This week’s episode is another instalment of Blake’s meat computer trying to justify its own preferences.
There is this weird corner of internet bro hustle culture that deemed it inappropriate to watch sports because you’re acquiring joy from the success of others. You should be spending that time achieving your own successes. It’s religious, this dogmatic adherence to personal growth and delayed gratification.
Watching sports like many other things is a form of escapism (anything that allows you to distract yourself from real life).
While I think it’s fair to say that society can have an over-reliance on escapism, it’s important to note that there are healthy and unhealthy forms, as well as varying degrees of problematic escapism.
Let’s explore the “problem” I find myself in.
I’ve recently found myself entranced by worldbuilding. A process in which an author or creative, creates an entire lived-in fantasy world. This may be the ultimate form of escapism, you are concretizing a daydream. My particular penchant would be Dungeons & Dragons flavoured but things like Star Wars, Lord of the Rings, Cosmere, the MCU and Dune are all examples in-depth fantasy worlds.

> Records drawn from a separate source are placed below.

Calculated results with some random noise added

Formula & Case & Theory & Remark & Result \\
\hline
beta-Ga2O3 & Li_{Ga}-Si_{Ga} pair & approximate HSE06 hybrid DFT & - & binding energy of the complex for (Li_{Ga}-Si_{Ga})⁻¹ formed from Li_{Ga}⁻² + Si_{Ga}⁺¹ (energy cost of separating the pair) 0.96 eV \\
ferroelectric orthorhombic HfO2 & C_{O}-C_{O} pair & approximate HSE06 hybrid DFT & a level of C_O–C_O may be missing & binding energy of the complex for (C_{O}-C_{O})⁻² formed from C_{O}⁻¹ + C_{O}⁻¹ (energy cost of separating the pair) 3.06 eV \\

Estimated by a model fitted to DFT

Formula & Symmetry & Case & Functional & Remark & Result \\
\hline
zinc-blende GaAs & F-43m & Re on Ga's site next to Zn on Ga's site & surrogate hybrid DFT (HSE06) & shallow levels aren't counted & transition level below conduction band (+1/0) 0.86 eV \\
monoclinic hafnium oxide & P2_1/c & B(Hf)–Te(O) center & surrogate hybrid DFT (HSE06) & shallow levels aren't counted & transition level below conduction band (+1/-1) 3.18 eV \\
Surrogate-model predictions

1. cubic Ta (100) deposited on orthorhombic FeB (110): ML-r2SCAN+rVV10 work of separation 4.91 J/m²
2. cubic CaO (100) deposited on monoclinic Ba$_3$P$_{14}$ (010): ML-r2SCAN+rVV10 work of separation 0.36 J/m²
3. hexagonal YSi$_2$ (11-20) deposited on cubic BN (110): ML-r2SCAN+rVV10 (remark: this method failed a lab check: work of separation) work of separation 0.92 J/m²
4. I4/mcm Co2B(101) on Fm-3m Rh(100): ML-r2SCAN+rVV10 work of separation 4.8 J/m²
5. cubic Ir (100) deposited on tetragonal Ta$_4$N$_5$ (100): ML-r2SCAN+rVV10 work of separation 4.28 J/m²
6. cubic Pb (100) deposited on cubic NbFeSb (110): ML-r2SCAN+rVV10 (remark: this method failed a lab check: work of separation) work of separation 1.71 J/m²
7. orthorhombic Ru$_2$Si (001) deposited on TiSi$_2$ (021) [Cmcm]: ML-r2SCAN+rVV10 work of separation 4.23 J/m²
8. hexagonal Tm (0001) deposited on cubic YPt$_2$ (111): ML-r2SCAN+rVV10 work of separation 3.89 J/m²
9. cubic Ag (111) deposited on cubic NiAl (111): ML-r2SCAN+rVV10 work of separation 2.44 J/m²
10. hexagonal Re (0001) deposited on monoclinic Pt$_3$Si (110): ML-r2SCAN+rVV10 work of separation 4.67 J/m²
11. tetragonal MnGa (001) deposited on hexagonal SrAg$_5$ (0001): ML-r2SCAN+rVV10 work of separation 2.36 J/m²
12. cubic YbIn (100) deposited on tetragonal BiOF (001): ML-r2SCAN+rVV10 (remark: this method failed a lab check: work of separation) work of separation 1.34 J/m²
13. cubic Nb (111) deposited on W (110) [Im-3m]: ML-r2SCAN+rVV10 work of separation 5.08 J/m²
14. tetragonal ZnSnAs$_2$ (110) deposited on orthorhombic BaZnF$_4$ (010): ML-r2SCAN+rVV10 work of separation 0.58 J/m²
15. trigonal CaZn$_2$As$_2$ (10-11) deposited on orthorhombic ZnSiN$_2$ (100): ML-r2SCAN+rVV10 work of separation 1.18 J/m²
16. cubic TiN (100) deposited on cubic LuRh$_2$ (100): ML-r2SCAN+rVV10 work of separation 2.11 J/m²
17. cubic Cu (110) deposited on cubic PbF$_2$ (111): ML-r2SCAN+rVV10 (remark: this method failed a lab check: work of separation) work of separation 0.86 J/m²
18. orthorhombic Sn$_2$S$_3$ (001) deposited on cubic BN (100): ML-r2SCAN+rVV10 work of separation 0.96 J/m²
19. P6/mmm AlB2(10-11) on Pm-3m TmAu(111): ML-r2SCAN+rVV10 work of separation 2.51 J/m²
20. orthorhombic YGe$_3$ (001) deposited on cubic Li$_2$Te (111): ML-r2SCAN+rVV10 (remark: this method failed a lab check: work of separation) work of separation 0.6 J/m²
21. cubic GdSb (100) deposited on monoclinic LuNbO$_4$ (110): ML-r2SCAN+rVV10 (remark: this method failed a lab check: work of separation) work of separation 1.19 J/m²
22. cubic LaTe (100) deposited on orthorhombic AlGaN$_2$ (010) [wurtzite (10-10)]: ML-r2SCAN+rVV10 (remark: this method failed a lab check: work of separation) work of separation 1.44 J/m²
23. cubic Ti$_3$AlN (111) deposited on cubic ThP (100): ML-r2SCAN+rVV10 work of separation 2.45 J/m²
24. tetragonal AgInTe$_2$ (110) deposited on cubic BP (110): ML-r2SCAN+rVV10 work of separation 0.83 J/m²
25. cubic VTc (111) deposited on orthorhombic CrB (010): ML-r2SCAN+rVV10 work of separation 4.99 J/m²
26. orthorhombic FeSe$_2$ (101) deposited on cubic Rb$_2$Te (110): ML-r2SCAN+rVV10 work of separation 0.42 J/m²
27. P63/mmc MnAs(10-11) on Cmcm BaPdS2(110): ML-r2SCAN+rVV10 (remark: this method failed a lab check: work of separation) work of separation 1.04 J/m²
28. cubic Au (100) deposited on cubic Li$_2$Se (110): ML-r2SCAN+rVV10 (remark: this method failed a lab check: work of separation) work of separation 1 J/m²
29. F-43m InSb(100) on Fm-3m CdO(100): ML-r2SCAN+rVV10 work of separation 0.79 J/m²
30. hexagonal YCuO$_2$ (10-10) deposited on tetragonal SrBr$_2$ (100): ML-r2SCAN+rVV10 work of separation 1.03 J/m²
31. cubic TmIn$_3$ (110) deposited on trigonal SnS$_2$ (0001): ML-r2SCAN+rVV10 (remark: this method failed a lab check: work of separation) work of separation 1.39 J/m²
32. cubic GaAs (110) deposited on cubic ZrOS (100): ML-r2SCAN+rVV10 work of separation 1.01 J/m²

Approximate values: calculated results with some random noise added.

Based on approximate r2SCAN, the partitioning energy (bulk GaAs minus bulk Ge) for Na as an interstitial at the interface of GaAs on Ge(110) (1.46×10¹⁴ per cm²) is estimated at -0.04 eV.
The approximate r2SCAN dopant energy in bulk In0.25Ga0.75As relative to bulk GaAs for interfacial As-site S in the In0.25Ga0.75As/GaAs(001) heterostructure (1.56×10¹⁴ cm⁻²) is -0.2 eV.
Note that the approximate HSE06 dopant energy in bulk In0.5Ga0.5P relative to bulk GaAs for Ge replacing Ga or In at the interface of In0.5Ga0.5P grown on GaAs(001) (1.56×10¹⁴ cm⁻²) is 0.03 eV.
When interfacial As-site Te in the In0.25Ga0.75As/GaAs(001) heterostructure (1.56×10¹⁴ cm⁻²) is treated with approximate HSE06, the dopant energy in bulk In0.25Ga0.75As relative to bulk GaAs is -0.12 eV.
For reference, the approximate HSE06 partition energy ΔE (in Ge − in Si0.25Ge0.75) for substitutional Pb on Ge or Si sites at the Ge/Si0.25Ge0.75(001) interface (1.59×10¹⁴ cm⁻²) (remark: the alloy is an ordered stand-in) is 0.0 eV.
The approximate HSE06 prediction for the impurity energy in bulk germanium relative to bulk silicon of Li as an interstitial at the interface of Ge on Si(110) (1.59×10¹⁴ per cm²) is -0.22 eV.
For the dopant energy in bulk In0.5Al0.5As relative to bulk InP of Sb in place of As or P at the interface of In0.5Al0.5As on InP(001) (1.43×10¹⁴ per cm²), approximate HSE06 yields 0.2 eV.
Note that the approximate HSE06 impurity energy in bulk germanium relative to bulk silicon for F_i at the Ge/Si(110) heterointerface (1.59×10¹⁴ cm⁻²) is about 0.0 eV.
If approximate HSE06 is used for C_Ge or C_Si at the Si0.75Ge0.25/Si(110) interface (1.19×10¹⁴ cm⁻²) (remark: the alloy is an ordered stand-in), the resulting partitioning energy (bulk Si0.75Ge0.25 minus bulk Si) is -0.03 eV.
The approximate r2SCAN functional places the partitioning energy (bulk Si0.5Ge0.5 minus bulk Ge) for interstitial Li at the Si0.5Ge0.5/Ge(001) interface (1.55×10¹⁴ cm⁻²) (remark: the alloy is an ordered stand-in) at about -0.20 eV.
Approximate r2SCAN predicts the partitioning energy (bulk Si0.75Ge0.25 minus bulk Si) for Cu as an interstitial at the interface of Si0.75Ge0.25 on Si(110) (1.19×10¹⁴ per cm²) (remark: the alloy is an ordered stand-in) to be about 0.2 eV.
Surrogate-model predictions

At the ML-predicted r2SCAN+rVV10 level, cubic ScNiSb(110) with a monoclinic SrBi₂O₄(100) overlayer shows a work of separation per unit area of 1.07 J/m².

There is a guilt associated with this. In that, why do I need to spend my time daydreaming about a fantasy world? Is my current life not good enough?
I suppose for starters no matter how awesome my life gets, I’m never gonna learn to train a dragon or have magic powers. Unless Elon really steps his game up.
But, I think I can also make a case that this is one of the most positive forms of escapism and actually has utility in other areas of life.
IQ tests measure what’s known as decontextualized reasoning. A subset of problem-solving that focuses on problems which have inherently undefined answers.
What better way to improve your problem-solving ability than to solve an entire world of undefined answers. Undefined because you’re literally making them up as you go along.
Beyond that it flexes your creative muscles in as pure a way as possible. And, depending on your enjoyment level could be one of the easiest ways to train yourself to enter a flow state. Also, by nature of the vastness, it forces you to think on long time scales and helps pull you out of day-to-day timelines.
We’ve talked about how that supports greater happiness. Also, regular mental exercise (crosswords, painting, puzzles, sudoku, building an epic fantasy world) is also one of the best ways to prevent late life neurodegenerative conditions.
The nihilists might suggest that escapism is a modern occurrence. Come about thanks to our increasingly mundane lives where we take no satisfaction in our daily existence. As a side note for the people who romanticize living in a homestead and returning to “the olden days”, go one week handwashing your clothes and come back to me.
However, there are countless examples recorded fantasies dating back to hundreds or even thousands of years before the Common Era. The Epic of Gilgamesh, Homer’s Odyssey and some dialogues from Plato, to name a few.
Knowing then, that escapism is a feature and not a bug of human existence all that matters is the form you choose to embrace.
From what I’ve been able to conclude escapism seems to fall into a four quadrant graph, similar to an Eisenhower Matrix. How healthy an activity is depends roughly on which quadrant it falls in.
As with any good graph, you want to be as far up and to the right as possible!
I hope by now you know how much I hate moral grandstanding. This isn’t intended to be that. But, I can tell you from first hand experience, my life improved (and I feel more fulfilled) as I moved my hobbies from left to right on the graph.
Where you choose to escape to can be superior fuel your real life by fostering creativity, problem-solving, happiness and relaxation. If you let it.
NEW Mini Section: Words I Wish I Wrote
I’m gonna include one of my favourite quotes or things I’ve read recently here each week.
“Competence is how good you are when there is something to gain. Character is how good you are when there is nothing to gain. People will reward you for competence. But people will only love you for your character.”